SGG 11: Support for Youth and Children’s Development
A core pillar of the Agenda for Social Equity 2074, establishing a universal reference standard for safeguarding the rights, development, and intergenerational potential of children and youth.
Goal Statement and Definition
Goal Statement
Definition
For the purposes of Agenda 2074, support for youth and children’s development refers to the provision of social, educational, health, protective, and participatory systems that enable children and young people to grow, learn, and transition into adulthood with dignity, security, and agency. Development encompasses physical, cognitive, emotional, and social dimensions, and requires age‑appropriate protection, inclusion, and opportunities to participate in decisions that affect present and future well‑being.
Strategic Rationale
Children and youth are the primary carriers of intergenerational equity. Where early development, protection, and participation are compromised, disadvantage compounds over time, leading to long‑term social costs, weakened productivity, and intergenerational inequality. Societies that fail to safeguard childhood and youth development undermine not only individual life chances but also their own future resilience and institutional continuity.

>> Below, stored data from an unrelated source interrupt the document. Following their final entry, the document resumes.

DFT results

According to HISS, the (100) surface of Ni7Ge2Si (I4/mmm, No. 139) (3.6 Å film) (remark: doubtful: it includes the strain energy of another functional's geometry) has a surface formation energy of 1.77 J m⁻².
According to DFT-PBEsol, a neutral Ni vacancy defect (site 5 of 5) in PtPd2Ni5 (Pmm2, No. 25) (32-atom cell) has a mean density of states in a window of roughly ±0.4 eV centred on EF of 1.490 states/eV per atom, a spin polarization around the Fermi energy of -51.29 %, a net spin magnetic moment per cell of 17.32 μ_B and a largest single-site spin moment (m_max) of 0.807 μ_B.
At the r²SCAN+rVV10 level, a neutral Hf vacancy defect (site 2 of 2) in Hf3Co2Ni2Si5 (Pmm2, No. 25) (24-atom cell) shows a mean density of states in a window of roughly ±0.4 eV centred on EF of 0.439 states/eV per atom, a spin polarization around the Fermi energy of 2.04 %, a net spin magnetic moment per cell of 2.749 μ_B and a largest single-site spin moment (m_max) of 1.589 μ_B.
According to DFT (r2SCAN), Ga on the Pb site in Sr4HgPb2 (R-3m, No. 166) (1 in 8) has a substitution energy E_sub of 1.40 eV.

Simulation summary

orthorhombic NaNp2S3 in Immm, #71 by r2SCAN → D(EF) with spin-orbit interaction 0.71 per eV per atom
SrPd4B in Pnma by r2SCAN → main component Vzz of the EFG tensor at Sr -4.62 ×10²¹ V/m², EFG asymmetry parameter η at the Sr site 0.83, abs(CQ) for Sr 34.1 MHz, highest NQR transition frequency for Sr 5.36 MHz, main component Vzz of the EFG tensor at B -0.65 ×10²¹ V/m², EFG asymmetry parameter η at the B site 0.59
tetragonal AgBi2O4 in P4/ncc, #130 by r2SCAN → K0 43 GPa
monoclinic zirconium pyroarsenate in C2/c, #15 by r2SCAN → K 76.0 GPa
tetragonal TiCo6Al in P4/mmm, #123 by r2SCAN → computed band gap 0.00 eV
orthorhombic CaGa2Al in Pnma, #62 by r2SCAN → K0 60 GPa
rhombohedral La2Ni15Al2 in R-3m, #166 by r2SCAN → N(EF) 0.85 per eV per atom
tetragonal Sc3MoRu4 in P4/mmm, #123 by r2SCAN → unscreened Drude plasma energy 4.60 eV, lowest of the three principal unscreened plasma energies 2.57 eV, lowest volume plasmon energy Ep 10.94 eV, plasmonic FOM (−Re ε/Im ε) at 633 nm 0.06, total solar absorptance of an opaque surface 40 %, light transmittance τv of a 10 nm layer 20 %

First-principles data

According to rev-vdW-DF2, NO adsorbed on a silicon-terminated CoSi2(111) slab precovered with 2.7 cobalt atoms per nm² (surface cell area 1.12 nm²) (remark: this method missed its lab check on clean surfaces; the program warned about an electronic state) has an adsorption energy (negative if bound) of -2.89 eV and a change in adsorption energy from the clean surface (positive if weaker) of -1.15 eV.
At the RPBE-D3//r2SCAN+rVV10 level, Si2Cl6 adsorbed on Si(100)-(2×1), with one OH and one H on each dimer, and every OH on the same side of the row (coverage 0.85 per nm², intact) (remark: not checked against measurements) shows an adsorption energy (negative if bound) of -0.49 eV.
According to r2SCAN+rVV10, HfF4 adsorbed on hydroxylated anatase TiO2(001), with 4.7 terminal OH per nm² (coverage 0.78 per nm², intact) (remark: not checked against measurements; the real surface's reconstruction is left out) has an adsorption energy (negative if bound) of -2.49 eV.
According to r2SCAN+rVV10, BuOH adsorbed on bare monoclinic WO3(001) (coverage 0.92 per nm², intact) has an adsorption energy (negative if bound) of -1.55 eV.
According to vdW-DF2, (benzene)(1,3-cyclohexadiene)ruthenium adsorbed on bare θ-TaN(0001), ending in Ta (non-dissociative adsorption, θ = 1.12 nm⁻²) (remark: the same calculation in r2SCAN+rVV10 missed its lab check; partly dissociated, with a bond stretched by over 18%; the surface is metastable, as it has a lower form) has an adsorption energy (negative if bound) of -2.33 eV.
At the r2SCAN+rVV10 level, EtOH adsorbed on bare α-Al2O3(0001) (non-dissociative adsorption, θ = 0.73 nm⁻²) shows an adsorption energy (negative if bound) of -1.76 eV.
At the RPBE-D3//r2SCAN+rVV10 level, bis(bis(trimethylsilyl)amido)germanium adsorbed on α-cristobalite SiO2(101) with 4.9 single silanols per nm² (non-dissociative adsorption, θ = 0.61 nm⁻²) (remark: the same calculation in r2SCAN+rVV10 missed its lab check) shows an adsorption energy (negative if bound) of -0.85 eV.
At the RPBE//rev-vdW-DF2 level, AlH2(acetylacetonate) adsorbed on Al/Ni-terminated NiAl(110) (acac: acetylacetonate) (remark: the same calculation in rev-vdW-DF2 missed its lab check) shows an adsorption energy (negative if bound) of -1.05 eV and a formation energy (against Al(s), CH4(g), H2O(g) and H2(g)) of 4.13 eV.
According to r2SCAN+rVV10, O3 on GaN(0001) with the top Ga atoms 75% NH2- and 25% NH3-covered (non-dissociative adsorption, θ = 0.95 nm⁻²) (remark: not checked against measurements; the slab has an unscreened polarization field; at best metastable, as a reacted form is lower in r2SCAN+rVV10) has an adsorption energy (negative if bound) of -0.48 eV.
According to r2SCAN+rVV10, acetylacetone (enol) adsorbed on chlorinated monoclinic HfO2(-111), with 2.3 terminal Cl and 6.9 bridging Cl per nm² (non-dissociative adsorption, θ = 0.76 nm⁻²) (remark: not checked against measurements) has an adsorption energy (negative if bound) of -0.56 eV.
At the RPBE-D3//r2SCAN+rVV10 level, HfCl4 on hydroxylated wz-ZnO(0001) with 5.6 nm⁻² bridging OH (non-dissociative adsorption, θ = 0.92 nm⁻²) (remark: not checked against measurements; the slab has an unscreened polarization field; a bond of the surface opens) shows an adsorption energy (negative if bound) of -3.42 eV.
At the rev-vdW-DF2 level, O2* on O-precovered Rh(111), 11.9 O nm⁻² (surface cell area 1.01 nm²) (remark: this method missed its lab check on clean surfaces) shows an adsorption energy (negative if bound) of -0.33 eV.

DFT results

Crystal & Space group & Case & Method & Remark & γ_surf [J m-2] & lab value \\
\hline
Mn2SSe & P3m1 & (11-20) surface, 4.0 Å film & vdW-DF2 & not the ground state; doubtful: it includes the strain energy of another functional's geometry & 0.5 & - \\
Rb2CaHfSe4(010) surface & C2/m & 6.1 Å film & PET-MAD-S 1.6 (machine-learned potential) & - & 0.6 & - \\
LuNi2B2C & I4/mmm & (100) surface, 5.1 Å film & DFT (LDA) & - & 2.8 & - \\
rutile-type ZrO2 & P42/mnm & (100) surface, 9.8 Å film & SevenNet-l3i5 (machine-learned potential) & - & 1.1 & ZrO2 (monoclinic, P21/c): mean surface energy = 1.9 J/m² (surface enthalpy, derived from calorimetric data) \\
gallium(III) sulfide (Ga2S3) & R-3c & (11-20) facet, 12.4 Å film & PW91 & doubtful: it includes the strain energy of another functional's geometry & 0.2 & - \\
tin dioxide (SnO2) & P3221 & (0001) facet, 10.4 Å film & DFT-PBE & doubtful: it includes the strain energy of another functional's geometry & 0.7 & - \\
Li2ClI & R-3m & (11-20) surface, 8.0 Å film & RPBE & - & 0.1 & - \\
zinc germanium nitride (ZnGeN2) & P3m1 & (11-20) facet, 7.9 Å film & SevenNet-l3i5 (machine-learned potential) & - & 1.1 & - \\
titanium dioxide-B(100) surface & - & 11.5 Å film & DFT-r2SCAN & - & 0.9 & TiO2 (rutile, P42/mnm): mean surface energy = 2.2 J/m² (anhydrous surface) \\
wolframite-type scandium niobate(001) surface & P2/c & 10.1 Å film & DFT-PBEsol & - & 1.3 & - \\
Ti2N & R-3m & (11-20) surface, 6.0 Å film & DFT-PBEsol & - & 3.0 & - \\
TiVN2(110) surface & P4/mmm & 4.1 Å film & PET-OMat-S (machine-learned potential) & - & 0.9 & - \\
hafnium oxide (HfO2) & Pca21 & (100) facet, 7.8 Å film & DFT-PBE & doubtful: it includes the strain energy of another functional's geometry & 1.3 & - \\
ordered Mg0.2Zn0.8S0.8Se0.2(11-20) surface & R3m & 3.9 Å film & DFT-PBE & - & 0.3 & - \\
MnP-type nickel monosilicide(100) surface & Pnma & 5.1 Å film & DFT-PBEsol & - & 2.4 & - \\
PtSn4(110) surface & Ccce & 5.6 Å film & DFT-r2SCAN & doubtful: it includes the strain energy of another functional's geometry & 0.5 & - \\
ordered Sc0.75In0.25N(110) surface & P4/mmm & 11.4 Å film & DFT-PBE & - & 1.0 & - \\
C2Si(11-20) surface & P3m1 & 5.9 Å film & SCAN & doubtful: it includes the strain energy of another functional's geometry & 1.6 & - \\
MnCoP(010) surface & Pnma & 5.1 Å film & MACE-MPA-0 (machine-learned potential) & - & 1.9 & - \\
bct indium(110) surface & - & 4.9 Å film & DFT-r2SCAN & - & 0.5 & In (I4/mmm): mean surface energy = 0.63 J/m² (generally measured just below the melting point) \\
ZrWC & P3m1 & (11-20) surface, 4.7 Å film & DFT-r2SCAN & doubtful: it includes the strain energy of another functional's geometry & 2.7 & - \\
Fe3CoPdNi & Amm2 & (010) surface, 5.3 Å film & EAM (force field) & - & 1.7 & - \\
WC-type molybdenum mononitride(11-20) surface & P-6m2 & 12.8 Å film & MACE-MPA-0 (machine-learned potential) & - & 2.0 & - \\
TaVN2(11-20) surface & P-6m2 & 5.7 Å film & DFT-PBEsol & - & 3.3 & - \\
GaAl2AsSb2 & P3m1 & (11-20) surface, 6.4 Å film & DFT-PBE & - & 0.5 & - \\
InAlN2 & P3m1 & (11-20) surface, 6.6 Å film & DFT-PBEsol & - & 1.5 & - \\
epsilon-Ag3Sn(100) surface & - & 7.2 Å film & MACE-MPA-0 (machine-learned potential) & - & 0.6 & - \\
TaGe2 & P6222 & (0001) surface, 9.0 Å film & DFT-r2SCAN & doubtful: it includes the strain energy of another functional's geometry & 1.9 & - \\
WPtPd(100) surface & Imm2 & 5.5 Å film & DFT-PBE & doubtful: it includes the strain energy of another functional's geometry & 2.1 & - \\
CuIn4(110) surface & Ccce & 8.2 Å film & DFT-PBEsol & - & 0.7 & - \\
CoAl & P-6m2 & (11-20) surface, 5.4 Å film & MEAM (force field) & - & 2.0 & - \\
alpha-tungsten(111) surface & - & 14.6 Å film & DFT-PBEsol & - & 3.8 & W (Im-3m): mean surface energy = 2.8 J/m² (crystal-vapor) \\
Computed values

Q: What does ωB97M-V//r²SCAN+rVV10 give for SiCl$_{2}$ adsorbate on non-crystalline SiO$_{2}$ with an areal density of 4.1 OH groups per nm² (molecular adsorption, coverage 0.69 nm⁻²) (remark: the same calculation in r2SCAN+rVV10 missed its lab check; one small patch, and a learned potential made the glass; the surface is metastable, as it has a lower form; at best metastable, as a reacted form is lower in r2SCAN+rVV10)?
A: The adsorption energy (negative if bound) is -0.93 eV.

Computed values

With r²SCAN, we obtain for monoclinic SrYAlTiO<sub>6</sub> in Pc a bulk modulus of 196 GPa.
With r²SCAN, we obtain for AlNb4O10 in P42/mnm a bulk modulus of 245 GPa.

First-principles data

compound & space group & method & ΔH$_{mix}$ relative to PbClI (C2/m) and SnClI (C2/m) [meV atom⁻¹] \\
\hline
Sn$_{3}$PbCl$_{4}$I$_{4}$ & P1, triclinic & LDA & 0.144 \\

Computed values

Calculations on the Co-Al-Ga compound Co2AlGa (space group P4/mmm) with PET-OMat-S (machine-learned potential) yield a ΔH_mix relative to CoGa (Pm-3m) and CoAl (Pm-3m) of -0.585 meV/atom.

GFN1-xTB (tight binding) gives Pb5Se4Te (R-3m, #166) (P = 8 GPa) a volume of 24.9 Å³ per atom.

DFT-LDA predicts that BiTeH (P-1, #2) has a volume of 27.2 Å³ per atom.

HSE predicts that zirconium germanate (Cmmm, #65) (P = 2 GPa) has a volume of 11.0 Å³ per atom. As measured, ZrGeO4 (I41/a) at ambient pressure has a volume of 10.41 Å³/atom (diffraction).

DFT-LDA predicts that InAl3Sb2P2 (P3m1, #156) has a volume of 25.4 Å³ per atom.

MS0 gives PdAu2Zn2 (R-3m) (at 6 GPa) a volume of 14.5 Å³ per atom.

GGA-PBEsol predicts that Ti3Fe2Ni (P4/mmm) has a volume of 12.6 Å³ per atom.

r²SCAN gives Sc2InN3 (Immm, #71) (+2% [100] uniaxial strain) a volume of 12.0 Å³ per atom.

N12 predicts that Co2NiCu3Sn6 (R-3, #148) (P = 4 GPa) has a volume of 16.7 Å³ per atom.

GGA-PBEsol gives YMoPb (P4/nmm) a volume of 22.5 Å³ per atom.

r²SCAN gives In2Al2As3Sb (Pmm2, #25) a volume of 27.1 Å³ per atom.

r²SCAN gives BaCaMgTe3 (Cmcm, #63) a volume of 35.0 Å³ per atom.

r²SCAN predicts that La2Ga2O2Se3S (Pmc2_1, #26) has a volume of 20.0 Å³ per atom.

r²SCAN gives Li2HgSnTe4 (I-42m, #121) a volume of 33.0 Å³ per atom.

r2SCAN+D3(BJ)-ATM predicts that CeSnO4 (P4/mmm, #123) has a volume of 12.2 Å³ per atom.

optB88-vdW gives SnHgSeTe (P-6m2, #187) a volume of 38.6 Å³ per atom.

GGA-PBEsol gives ZrWMo2Si8 (P4/mmm, #123) a volume of 14.0 Å³ per atom.

OFR2 gives Mg6AgGa (I4/mmm, #139) a volume of 19.9 Å³ per atom.

HSE gives RbK2ReO4 (I-4, #82) ((001)-plane biaxial strain: -0.8%) a volume of 19.8 Å³ per atom.

r2SCAN+D3(BJ)-ATM gives Mg2CdTe3 (Cmc2_1, #36) a volume of 33.8 Å³ per atom.

PET-OMat-S (machine-learned potential) gives La2IrAg (P21/m) a volume of 27.2 Å³ per atom.

PET-MAD-S 1.6 (machine-learned potential) predicts that Ti2Rh (I4/mmm, #139) has a volume of 15.2 Å³ per atom.

GGA-PBEsol gives Pt3Au2 (P-3m1, #164) a volume of 15.8 Å³ per atom.

GGA-PBEsol predicts that δ′-niobium mononitride (P6_3/mmc, #194) has a volume of 10.4 Å³ per atom. In experiments on it, the volume is 10.55 Å³/atom (diffraction).

MACE-MPA-0 (machine-learned potential) gives TiAlO3 (R-3, #148) a volume of 9.7 Å³ per atom.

Agenda for Social Equity 2074 therefore positions investment in children and youth as a structural necessity, not a discretionary social good. Effective systems must protect children from harm, enable equitable access to education and care, and provide youth with pathways to participation, skills, and civic engagement. Progress under this goal secures the legitimacy, sustainability, and adaptability of social systems over the 50‑year horizon toward 2074.
Targets
In order to realise this goal, institutions across the public, private, cooperative, and civil‑society spheres should, as a minimum:
- Ensure safe, inclusive, and nurturing environments for children and youth, free from violence, exploitation, and neglect.
- Guarantee equitable access to early childhood development, education, health, and social support services.
- Support smooth transitions from education to adulthood through skills development, mentorship, and opportunity pathways.
- Enable meaningful participation of children and youth in decisions affecting their lives and communities, in age‑appropriate ways.
- Establish protective, monitoring, and grievance mechanisms that uphold the rights and best interests of children and young people.
Targets are rights‑based and context‑adaptive, provided that protection, development, and participation remain central.
Indicative Indicators
Progress under SGG 11 may be illustrated through proportionate, non‑financial indicators, including but not limited to:
- Access to early childhood development, education, and youth support services.
- Safety and safeguarding measures in schools, communities, and digital environments.
- Youth participation in civic, educational, and community decision‑making mechanisms.
- Transition outcomes from education to work, training, or further learning.
- Availability and effectiveness of child‑ and youth‑friendly grievance and protection systems.
Indicators emphasize protection, development, participation, and continuity rather than demographic volumes alone.
Alignment with Global and Regional Frameworks
Social Global Goal 11 reinforces the child‑ and youth‑focused commitments of the United Nations Sustainable Development Goals, particularly SDG 4 (Quality Education), SDG 3 (Good Health and Well‑Being), SDG 8 (Decent Work and Economic Growth), SDG 10 (Reduced Inequalities), and SDG 16 (Peace, Justice and Strong Institutions), by framing youth and child development as a systemic equity responsibility.
The goal aligns strongly with the African Union’s Agenda 2063, notably Aspiration 6 (An Africa Whose Development Is People‑Driven, Relying on the Potential of African People, Especially Women and Youth), by emphasizing children and youth as central drivers of social development, governance, and innovation.
In European contexts, SGG 11 complements the European Green Deal by reinforcing the importance of intergenerational justice. It supports policies that ensure children and young people benefit from, rather than bear the costs of, long‑term economic, climate, and societal transitions.